• Activity: According to the talk announcement on dynamic compilation, what is the best known example of using the technique to provide architectural compatibility?

*** Opening of Quoted passage ***

Dynamic Compilation in Practice: From Instrumentation to Parallelization

Thursday, March 13, 2008 - 11:24am

Chi-Keung (CK) Luk
CE Program Faculty Candidate – Intel

DATE: Monday, Mar 17th
TIME: 9:00 AM
PLACE: Engineering Science Building 2001

As the complexity of computer systems continues to grow, the job of a compiler is increasingly challenging as it strives to generate optimized code for many different runtime environments. One promising approach to addressing this challenge is via dynamic compilation, a technique that compiles a program while it runs and thus has the complete runtime information. Despite its potential, the success of dynamic compilation has been largely limited to providing architectural compatibility—the best known example is the translation of Java bytecodes to native machine codes. Looking forward, I argue that dynamic compilation should be more heavily used in the software stack. In this talk, I present two new usages of dynamic compilation originated from my research at Intel, namely instrumentation and parallelization.

*** Close of Quoted passage ***
*** Opening of Data extract ***

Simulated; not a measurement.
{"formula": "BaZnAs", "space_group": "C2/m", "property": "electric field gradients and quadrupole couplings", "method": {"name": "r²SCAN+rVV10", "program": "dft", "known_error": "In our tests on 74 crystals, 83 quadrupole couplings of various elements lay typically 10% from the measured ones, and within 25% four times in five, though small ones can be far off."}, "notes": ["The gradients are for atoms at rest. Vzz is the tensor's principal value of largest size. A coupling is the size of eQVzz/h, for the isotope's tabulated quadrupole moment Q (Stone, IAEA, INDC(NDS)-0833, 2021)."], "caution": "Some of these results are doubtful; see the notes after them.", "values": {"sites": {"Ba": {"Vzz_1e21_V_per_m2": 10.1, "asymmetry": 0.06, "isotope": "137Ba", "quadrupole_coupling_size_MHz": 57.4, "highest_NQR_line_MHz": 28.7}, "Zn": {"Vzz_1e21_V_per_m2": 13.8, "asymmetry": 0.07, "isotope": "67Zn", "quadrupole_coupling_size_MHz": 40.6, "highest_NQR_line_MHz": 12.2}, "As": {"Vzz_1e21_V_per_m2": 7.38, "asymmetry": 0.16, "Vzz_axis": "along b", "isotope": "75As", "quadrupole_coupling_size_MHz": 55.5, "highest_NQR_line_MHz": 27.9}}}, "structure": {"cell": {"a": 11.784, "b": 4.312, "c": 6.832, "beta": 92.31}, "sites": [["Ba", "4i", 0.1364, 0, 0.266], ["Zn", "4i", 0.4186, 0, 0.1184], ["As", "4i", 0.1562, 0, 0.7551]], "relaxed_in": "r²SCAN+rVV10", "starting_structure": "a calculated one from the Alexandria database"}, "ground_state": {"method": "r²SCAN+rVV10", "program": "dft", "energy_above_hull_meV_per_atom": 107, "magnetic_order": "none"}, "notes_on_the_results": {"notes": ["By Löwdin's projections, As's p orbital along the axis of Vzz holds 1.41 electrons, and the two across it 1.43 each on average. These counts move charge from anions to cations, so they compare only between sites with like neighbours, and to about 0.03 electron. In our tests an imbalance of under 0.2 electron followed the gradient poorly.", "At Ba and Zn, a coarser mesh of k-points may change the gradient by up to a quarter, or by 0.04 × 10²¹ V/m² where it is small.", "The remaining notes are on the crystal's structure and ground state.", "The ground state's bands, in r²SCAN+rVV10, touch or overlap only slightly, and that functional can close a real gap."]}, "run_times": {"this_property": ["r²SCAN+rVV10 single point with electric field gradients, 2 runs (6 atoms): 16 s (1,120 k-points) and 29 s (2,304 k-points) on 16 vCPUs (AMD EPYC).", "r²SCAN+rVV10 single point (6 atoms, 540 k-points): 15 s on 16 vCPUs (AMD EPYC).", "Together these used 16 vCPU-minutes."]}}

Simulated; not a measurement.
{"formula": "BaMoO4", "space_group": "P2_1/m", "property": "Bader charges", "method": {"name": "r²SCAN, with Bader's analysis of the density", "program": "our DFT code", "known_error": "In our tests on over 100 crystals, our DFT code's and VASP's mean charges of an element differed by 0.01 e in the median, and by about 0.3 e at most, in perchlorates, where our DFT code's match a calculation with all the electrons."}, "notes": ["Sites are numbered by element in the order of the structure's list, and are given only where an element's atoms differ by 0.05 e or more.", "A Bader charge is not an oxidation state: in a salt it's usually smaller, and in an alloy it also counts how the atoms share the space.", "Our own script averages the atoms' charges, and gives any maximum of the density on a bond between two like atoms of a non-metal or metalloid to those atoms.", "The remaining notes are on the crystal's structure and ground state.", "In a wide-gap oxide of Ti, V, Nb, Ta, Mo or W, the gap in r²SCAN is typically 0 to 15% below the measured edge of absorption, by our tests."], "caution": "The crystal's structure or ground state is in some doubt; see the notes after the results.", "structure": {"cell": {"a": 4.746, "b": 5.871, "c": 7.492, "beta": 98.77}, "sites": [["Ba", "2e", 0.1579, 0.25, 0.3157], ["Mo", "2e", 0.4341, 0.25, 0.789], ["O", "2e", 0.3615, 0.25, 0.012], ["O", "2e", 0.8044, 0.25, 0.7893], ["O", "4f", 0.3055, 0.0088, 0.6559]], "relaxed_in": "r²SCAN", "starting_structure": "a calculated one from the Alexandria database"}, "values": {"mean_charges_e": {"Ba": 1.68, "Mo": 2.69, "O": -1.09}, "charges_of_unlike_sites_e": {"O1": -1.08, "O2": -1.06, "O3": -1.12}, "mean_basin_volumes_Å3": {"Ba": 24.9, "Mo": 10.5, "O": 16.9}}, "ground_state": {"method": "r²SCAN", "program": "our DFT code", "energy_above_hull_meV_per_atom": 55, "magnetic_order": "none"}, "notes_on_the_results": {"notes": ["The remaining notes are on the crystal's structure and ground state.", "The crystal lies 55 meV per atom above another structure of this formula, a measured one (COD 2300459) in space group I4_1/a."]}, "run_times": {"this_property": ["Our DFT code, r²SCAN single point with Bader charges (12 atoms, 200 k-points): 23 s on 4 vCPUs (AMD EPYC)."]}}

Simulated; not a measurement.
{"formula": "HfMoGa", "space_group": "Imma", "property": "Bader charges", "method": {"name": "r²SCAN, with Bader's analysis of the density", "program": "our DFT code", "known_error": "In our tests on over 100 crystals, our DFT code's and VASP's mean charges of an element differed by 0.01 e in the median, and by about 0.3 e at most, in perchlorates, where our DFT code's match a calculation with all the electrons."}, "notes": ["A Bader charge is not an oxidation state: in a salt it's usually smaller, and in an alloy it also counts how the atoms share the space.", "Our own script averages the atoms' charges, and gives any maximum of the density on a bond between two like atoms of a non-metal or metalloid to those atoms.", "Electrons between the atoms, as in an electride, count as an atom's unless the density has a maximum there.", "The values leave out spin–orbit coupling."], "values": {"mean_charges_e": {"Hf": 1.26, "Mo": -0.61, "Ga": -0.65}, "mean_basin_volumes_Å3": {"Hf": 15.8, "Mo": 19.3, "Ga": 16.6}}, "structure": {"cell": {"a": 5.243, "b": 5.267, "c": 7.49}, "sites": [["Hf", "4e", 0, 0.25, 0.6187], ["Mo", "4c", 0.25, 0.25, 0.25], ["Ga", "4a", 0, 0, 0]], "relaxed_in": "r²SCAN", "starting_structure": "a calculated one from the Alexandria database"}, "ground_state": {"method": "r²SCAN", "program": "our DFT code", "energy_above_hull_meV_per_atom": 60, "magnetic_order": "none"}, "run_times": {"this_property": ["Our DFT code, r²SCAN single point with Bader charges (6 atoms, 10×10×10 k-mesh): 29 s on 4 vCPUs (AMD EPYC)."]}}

*** Close of Data extract ***

• Output for this task: The translation of Java bytecodes to native machine codes.